Lesson to learn: Seek not to lead for approval, but from approval — the approval that you already have in Christ.
“He will not shout or cry out, or raise his voice in the streets” (Isaiah 42:2).
Neither strident nor flamboyant, God’s servant conducts a ministry that appears almost self-effacing. What a contrast to the arrogant self-advertising of so many leaders today, both in and out of the church.
On this very point the devil tempted Jesus, urging him to attempt a headline-grabbing leap from the rooftop of the temple (Matthew 4:5). But Jesus did not seek headlines and did not fall to the plot.
So quiet and unobtrusive is the great Servant’s work that many today doubt his very existence. Jesus exemplifies the description of God found later in Isaiah: “Truly you are a God who hides himself” (Isaiah 45:15).
This quality seems to be shared among all the host of heaven. Even the picture given to us of the cherubim — God’s angel servants — use four of their six wings to conceal their faces and feet. They are too content with hidden service (Isaiah 6:2).
Lesson to learn: Watch your heart for selfish ambition, and seek to promote Christ, not yourself.
“A bruised reed he will not break, and a smoldering wick he will not snuff out” (Isaiah 42:3).
The Lord’s servant is sympathetic with the weak, mercifully understanding toward those who err. How often do people who fail wear the trademarks of fellow pilgrims? But the real servant does not trample on the weak and failing. He mends bruises and fans the weak spirit into a flame. Those who follow his steps will never walk over people.
Lesson to learn: Pray God will help you to become more emphatic for the broken and hurting.
“He will not falter or be discouraged till he establishes justice on earth” (Isaiah 42:4).
Pessimism and leadership are at opposite ends of life’s attitudes. Hope and optimism are essential qualities for the servant of God who battles with the powers of darkness over the souls of men and women. God’s ideal Servant is optimistic until every part of God’s work is done.
Lesson to learn: John Stott says, “Discouragement is the preoccupation of the devil.” Fight the scorn of pessimism with the Sword of the Spirit (Ephesians 6:17).
“I will put my Spirit on him” (Isaiah 42:1).
None of these leadership qualities — dependence, approval, modesty, empathy, or optimism — are sufficient for the task. Without the touch of the Supernatural, these qualities are dry as dust.
Are we greater than our Lord? Can we do effective ministry without the Spirit of God working through us at every step? God offers us the same anointing.

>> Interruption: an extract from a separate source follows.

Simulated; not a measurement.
{"material": "I4₁/a BaWO₄(001) on R-3m RbLuO₂(0001)", "family": "junctions of semiconductors and insulators", "design": {"substrate": "RbLuO2", "film": "BaWO4", "fit": 1}, "method": "One abrupt interface between two stoichiometric slabs in vacuum, at 0 K, with the film strained to the substrate. Indices are on the axes of each space group's standard setting. Each crystal was relaxed beforehand in r²SCAN+rVV10 in VASP. The learned potential PET-MAD ranked its faces and endings, and with D3 chose the arrangement, and but for magnetic metals and some other magnets set the film's thinning and inner displacements and each slab's far face, which DFT holds as they are. r²SCAN+rVV10 in our DFT code (PAW, 480 eV, dipole correction) relaxed up to 6 Å on each side of the interface, and the same atoms of each slab alone, for up to three pairs of endings. The values are those of the pair with the highest work of separation less the cost of its two cuts, which is the potential's less what the bare slabs gain in DFT. Band edges are those of the unstrained bulk crystals in HSE06, plus any spin–orbit shift from r²SCAN in VASP, lined up by the atoms' potentials in each slab's middle, and followed to the interface along any field there.", "check_against_measurements": {"summary": "The valence offsets were compared with published measurements on 103 pairs, whatever face was measured, and the conduction offsets on 40, many of them derived from measured gaps. They were 0.91 and 0.93 eV off (root mean square). Half of the valence offsets were within 0.38 eV, but 19 missed by over 1 eV, and the worst by 3.9 eV. Sorted afterwards, those with a face that is said to be made neutral by a partly filled plane, or with a warning of a field, did no better than predicting no change, and those with a gap of over 6 eV were about 1.2 eV off. The work and the dipole are unchecked. About a fifth of the library was added after this comparison: most of its magnets, ordered alloys and semimetals, every crystal of over 24 atoms, and those with Pr, Nd or a noble gas.", "properties": {"valence offset": {"bar": "missed, with a mean error in a change of 0.92 eV, against a bar of 0.35 and 1.76 for predicting no change", "least_change_taken_as_resolved": "0.95 eV"}, "conduction offset": {"bar": "missed, with a mean error in a change of 0.70 eV, against a bar of 0.35 and 1.42 for predicting no change", "least_change_taken_as_resolved": "0.95 eV"}}}, "known_limit": "Where our DFT code holds a lanthanide's 4f shell in the core, it uses pslibrary's PAW files with an added f projector. That projector was set by agreement with VASP, so a repeat in VASP isn't wholly independent. Our DFT code often warns that a k-mesh, which is shifted off Γ, lacks the crystal's symmetry. For 107 bulk crystals with that warning, the HSE06 gaps were within 0.1 eV of VASP's. Its effect on the slabs is untested.", "warnings": ["The 4f electrons of Lu are held in the core, as for a trivalent atom, by pslibrary's PAW files with an added f projector that was set by agreement with VASP.", "Nothing tests how far the two crystals would react in time, or whether this interface could be grown. Other faces, endings or oxygen contents can give very different values."], "caution": "Some of these results are doubtful; see the notes after them.", "substrate": {"formula": "RbLuO2", "space_group": "R-3m", "lattice_lengths_A": [3.366, 3.366, 19.334], "face": "(0001)", "cells_in_the_ending": 2, "outer_planes_before_relaxing": "Rb, O₂ at 2.1 Å", "on_the_relaxed_bare_face": "each element's outermost atom lies at a depth of 0.0 Å for Rb, 1.8 Å for O and 2.9 Å for Lu", "hse06_gap_eV": 5.17, "r2scan_rvv10_gap_without_spin_orbit_coupling_eV": 4.17, "spin_orbit_coupling_included": true, "bare_ionisation_energy_eV": 2.15, "bare_electron_affinity_eV": -3.02}, "film": {"formula": "BaWO4", "space_group": "I4_1/a", "lattice_lengths_A": [5.609, 5.609, 12.56], "face": "(001)", "cells_in_the_ending": 1, "outer_planes_before_relaxing": "O₂, BaW at 1.0 Å, O₂ at 2.0 Å", "on_the_relaxed_bare_face": "each element's outermost atom lies at a depth of 0.0 Å for O, 0.9 Å for Ba and 1.0 Å for W", "note": "The lattice lengths are the unstrained crystal's, and the bare levels the strained film's.", "hse06_gap_eV": 6.22, "r2scan_rvv10_gap_without_spin_orbit_coupling_eV": 5.19, "spin_orbit_coupling_included": true, "bare_ionisation_energy_eV": 8.0, "bare_electron_affinity_eV": 1.78}, "fit": "3 cells of BaWO₄(001) on 10 of RbLuO₂(0001), with [100] along [1-100], in 98.1 Å² and 228 atoms; the film is strained by +4.0% and +0.0% in the plane and −2.1% along its normal", "values": {"valence_offset_eV": -5.03, "conduction_offset_eV": -3.98, "work_of_separation_J_per_m2": 0.21, "shortest_distance_across_A": 3.05, "interface_dipole_eV": 0.82, "alignment": "staggered (type II), with the lower conduction edge in BaWO₄ and the higher valence edge in RbLuO₂"}, "standard_errors": {}, "definitions": {"valence_offset_eV": "The film's valence edge less the substrate's.", "conduction_offset_eV": "The film's conduction edge less the substrate's.", "work_of_separation_J_per_m2": "The energy to part the interface into two relaxed slabs, with the film still strained.", "shortest_distance_across_A": "The shortest distance between an atom of the substrate and one of the film.", "interface_dipole_eV": "How far joining raises the film's levels against the substrate's, from where a common vacuum level puts them."}, "search": ["the learned potential PET-MAD, with D3's dispersion, relaxed 32 placings, and has a work of separation of 0.64 J/m² for this one", "RbLuO₂(0001) is made neutral by a partly filled outer plane, and ends, before relaxing and in 2 cells of its face, in Rb, O₂ at 2.1 Å", "BaWO₄ ends, before relaxing and in one cell of its face, in O₂, BaW at 1.0 Å, O₂ at 2.0 Å"], "other_endings": [], "bonding": "shortest distance across 3.05 Å (O–Rb, the film's atom first); contacts within 1.17 times their covalent radii and 0.7 Å of both atoms' shortest: O–Rb 6.1 per nm² at 3.05–3.29 Å, W–Rb 1.0 per nm² at 3.80 Å", "structure": {"cell_A": [[-5.05, -2.915, 0.0], [8.416, -14.577, 0.0], [0.0, 0.0, 53.76]], "symbols": "Rb O O Lu Lu O O Rb Rb O O Lu Lu O O Rb Rb O O Lu Lu O O Rb Rb O O Lu Lu O O Rb Rb O O Lu Lu O O Rb Rb O O Lu Lu O O Rb Rb O O Lu Lu O O Rb Rb O O Lu Lu O O Rb Rb O O Lu Lu O O Rb Rb O O Lu Lu O O Rb Rb O O Lu Lu O O Rb Rb O O Lu Lu O O Rb Rb O O Lu Lu O O Rb Rb O O Lu Lu O O Rb Rb O O Lu Lu O O Rb O O Ba W O O O O Ba W O O O O Ba W O O O O Ba W O O O O Ba W O O O O Ba W O O O O Ba W O O O O Ba W O O O O Ba W O O O O Ba W O O O O Ba W O O O O Ba W O O O O Ba W O O O O Ba W O O O O Ba W O O O O Ba W O O O O Ba W O O O O Ba W O O", "substrate_atoms": 120, "positions_from_the_learned_potential_A": [[3.27, -11.72, 7.45], [1.72, -12.61, 9.41], 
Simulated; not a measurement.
{"formula": "W2Se3S", "space_group": "P-6m2", "property": "Seebeck coefficient against doping and temperature", "of": {"carriers": "electrons"}, "method": {"name": "Boltzmann equation at a constant relaxation time, on r²SCAN's bands with spin–orbit coupling and without rVV10", "program": "The DFT code and BoltzTraP2 26.3.1", "known_error": "In our tests on 18 doped crystals with gaps under 1 eV in r²SCAN, it missed 76 measured coefficients by 24 μV/K in the median, and nine in ten by under 100."}, "notes": ["BoltzTraP2 interpolated the bands from 66 k-points that symmetry leaves distinct, and misses further points near the edges by about 2 meV.", "The undoped values hang on the gap, and the coefficient above all on the assumption that electrons and holes have the same relaxation time. At 300 K they hold only for a perfect crystal, since a real one's defects can outnumber so few carriers. At 300 K the coefficient can be tens of μV/K off, since the sums count no state over 18 kT from the Fermi level.", "Each mass is that of one parabolic band with as many electrons and the same conductivity or Seebeck coefficient. Those are of the electrons alone, and count the undoped crystal's own among them.", "While one sign of carrier conducts, the coefficient depends on how the relaxation time changes with energy, and not on its length. The second set of values has scattering in proportion to the density of states, which in doped crystals missed measurements by more, nearly always falling short, and sometimes had the wrong sign.", "Doping only moves the Fermi level in the static crystal's bands, which is crude at 10²¹ per cm³. Phonon drag and polarons are left out, and whether the crystal can be so doped or so heated isn't calculated."], "caution": "Some of these results are doubtful; see the notes after them.", "structure": {"cell": {"a": 3.265, "c": 25.983}, "sites": [["W", "1a", 0, 0, 0], ["W", "1b", 0, 0, 0.5], ["W", "2h", "1/3", "2/3", 0.2543], ["Se", "2g", 0, 0, 0.1897], ["Se", "2g", 0, 0, 0.3188], ["Se", "2h", "1/3", "2/3", 0.0646], ["S", "2h", "1/3", "2/3", 0.441]], "relaxed_in": "r²SCAN+rVV10", "starting_structure": "a calculated one from the Alexandria database"}, "values": {"net_doping_per_cm3": [1e+18, 1e+19, 1e+20, 1e+21], "seebeck_coefficient_microvolt_per_K": {"300 K": [-441, -244, -66, null], "600 K": [-420, -305, -115, null], "900 K": [-117, -281, -153, null]}, "seebeck_coefficient_with_scattering_by_density_of_states_microvolt_per_K": {"300 K": [-423, -229, -57, null], "600 K": [-458, -291, -101, null], "900 K": [-304, -301, -128, null]}, "seebeck_coefficient_by_axis_microvolt_per_K": {"a": {"300 K": [-441, -244, -66, null], "600 K": [-426, -305, -115, null], "900 K": [-135, -285, -153, null]}, "c": {"300 K": [-405, -228, -185, null], "600 K": [796, 429, -769, null], "900 K": [565, 541, -584, null]}}, "conductivity_over_relaxation_time_1e18_per_ohm_m_s": {"300 K": [0.061, 0.61, 5.7, null], "600 K": [0.069, 0.58, 5.5, null], "900 K": [0.33, 0.64, 5.2, null]}, "conductivity_over_relaxation_time_by_axis_1e18_per_ohm_m_s": {"a": {"300 K": [0.092, 0.92, 8.6, null], "600 K": [0.1, 0.87, 8.2, null], "900 K": [0.48, 0.96, 7.7, null]}, "c": {"300 K": [2.3e-07, 2e-06, 3.1e-05, null], "600 K": [0.00094, 0.00013, 0.00097, null], "900 K": [0.025, 0.0098, 0.013, null]}}, "undoped_seebeck_coefficient_microvolt_per_K": {"300 K": -228, "600 K": -108, "900 K": -68}, "undoped_seebeck_coefficient_with_scattering_by_density_of_states_microvolt_per_K": {"300 K": -613, "600 K": -392, "900 K": -290}, "undoped_seebeck_coefficient_by_axis_microvolt_per_K": {"a": {"300 K": -282, "600 K": -132, "900 K": -88}, "c": {"300 K": 1089, "600 K": 704, "900 K": 557}}, "undoped_conductivity_over_relaxation_time_1e18_per_ohm_m_s": {"300 K": 6.8e-05, "600 K": 0.033, "900 K": 0.31}, "undoped_conductivity_over_relaxation_time_by_axis_1e18_per_ohm_m_s": {"a": {"300 K": 9.7e-05, "600 K": 0.048, "900 K": 0.45}, "c": {"300 K": 8e-06, "600 K": 0.0029, "900 K": 0.029}}, "undoped_carriers_of_each_sign_per_cm3": {"300 K": 680000000000000.0, "600 K": 3.6e+17, "900 K": 3.6e+18}, "fermi_level_above_the_conduction_band_bottom_eV": {"300 K": [-0.08, -0.01, 0.11, null], "600 K": [-0.19, -0.07, 0.1, null], "900 K": [-0.22, -0.14, 0.08, null]}, "conductivity_mass_in_electron_masses": {"300 K": [0.46, 0.46, 0.49, null], "600 K": [0.48, 0.49, 0.51, null], "900 K": [0.51, 0.52, 0.55, null]}, "seebeck_mass_in_electron_masses": {"300 K": [0.67, 0.64, 0.48, null], "600 K": [0.54, 0.53, 0.46, null], "900 K": [0.49, 0.49, 0.45, null]}, "highest_power_factor_over_relaxation_time_1e10_W_per_m_K2_s": {"300 K": 4.2, "600 K": 8.2, "900 K": 14}, "doping_at_that_power_factor_per_cm3": {"300 K": 3e+19, "600 K": 5e+19, "900 K": 1e+21}, "seebeck_coefficient_at_that_power_factor_microvolt_per_K": {"300 K": -166, "600 K": -170, "900 K": -69}, "with_a_coefficient_of_at_least_100_microvolt_per_K": {"highest_power_factor_over_relaxation_time_1e10_W_per_m_K2_s": {"900 K": 12}, "doping_at_that_power_factor_per_cm3": {"900 K": 9e+19}, "seebeck_coefficient_at_that_power_factor_microvolt_per_K": {"900 K": -165}}, "gap_of_these_bands_eV": 0.54}, "ground_state": {"method": "r²SCAN+rVV10", "program": "dft", "energy_above_hull_meV_per_atom": 10, "magnetic_order": "none"}, "notes_on_the_results": {"notes": ["The undoped crystal's own electrons and holes change the coefficient by 10 μV/K or more up to 10¹⁸ per cm³ at 600 K and up to 10¹⁹ at 900 K, and the second set's often at heavier doping and lower temperature too. Those values hang on the gap, and on giving electrons and holes the same relaxation time. r²SCAN usually makes a gap too narrow. HSE06 gives these bands a gap of 0.77 eV.", "The bands have a gap of 0.54 eV, against a gap of 0.61 eV without spin–orbit coupling.", "Within 0.3 eV of their bottom, the conduction bands have minima at K (2 valleys, with one spin) and at H (2 valleys, with one spin, 0.02 eV higher). Valleys with a barrier of under 15 meV between them count as one. Where the coupling parts the spins, a valley that is named for a point may lie beside it.", "A null Seebeck coefficient at one doping is where the Fermi level would lie over 0.5 eV beyond the gap, which wasn't calculated.", "The values without an axis are for grains of all orientations side by side. It can conduct under 5% as well along c as it does at best, so the coefficient there is of little use, and a few carriers of the other sign can set it.", "The highest power factor is sought among the dopings of 10¹⁷ to 10²¹ per cm³ that give the coefficient the carriers' own sign, and leave the Fermi level within 0.5 eV of the gap. At 900 K it is still rising at one of those limits. At 900 K its coefficient is under 100 μV/K in size, so the carriers' own conduction of heat would leave a poor thermoelectric.", "The remaining notes are on the crystal's structure and ground state.", "At its size, the gap in r²SCAN+rVV10 is typically 20 to 40% too narrow, by our tests, and can be under half the real one."]}, "run_times": {"this_property": ["r²SCAN single point, 2 runs (12 atoms): 10 s (49 k-points) and 23 s (288 k-points) on 4 vCPUs (AMD EPYC).", "r²SCAN single point with band energies (12 atoms, 200 k-points, bands at 79 k-points): 15 s on 16 vCPUs (AMD EPYC).", "r²SCAN single point with band energies (12 atoms, 200 k-points, bands at 25 k-points): 16 s on 4 vCPUs (AMD EPYC).", "r²SCAN+SOC single point with band energies, 3 runs (12 atoms, 162 k-points): from 30 s (bands at 13 k-points) to 44 s (bands at 38 k-points) on 16 vCPUs (AMD EPYC), summing to 1.8 min.", "BoltzTraP2, band interpolation and Boltzmann transport (12 atoms, 18 bands, 66 irreducible k-points): 6 s on 4 vCPUs (AMD EPYC).", "BoltzTraP2, band interpolation and search for valleys (12 atoms, 18 bands, 66 irreducible k-points): 5 s on 4 vCPUs (AMD EPYC).", "Together these used 37 vCPU-minutes."]}}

Lesson to learn: Pray that God the Holy Spirit will anoint your life, your ministry, and your leadership.
Leadership develops daily, not in a day, says John Maxwell. So grow. Read secular books. Subscribe to blogs. Ask your pastors questions. Listen to your favorite leaders regularly. But remember: When it comes to leadership, there’s no better person to learn from than the man Christ Jesus.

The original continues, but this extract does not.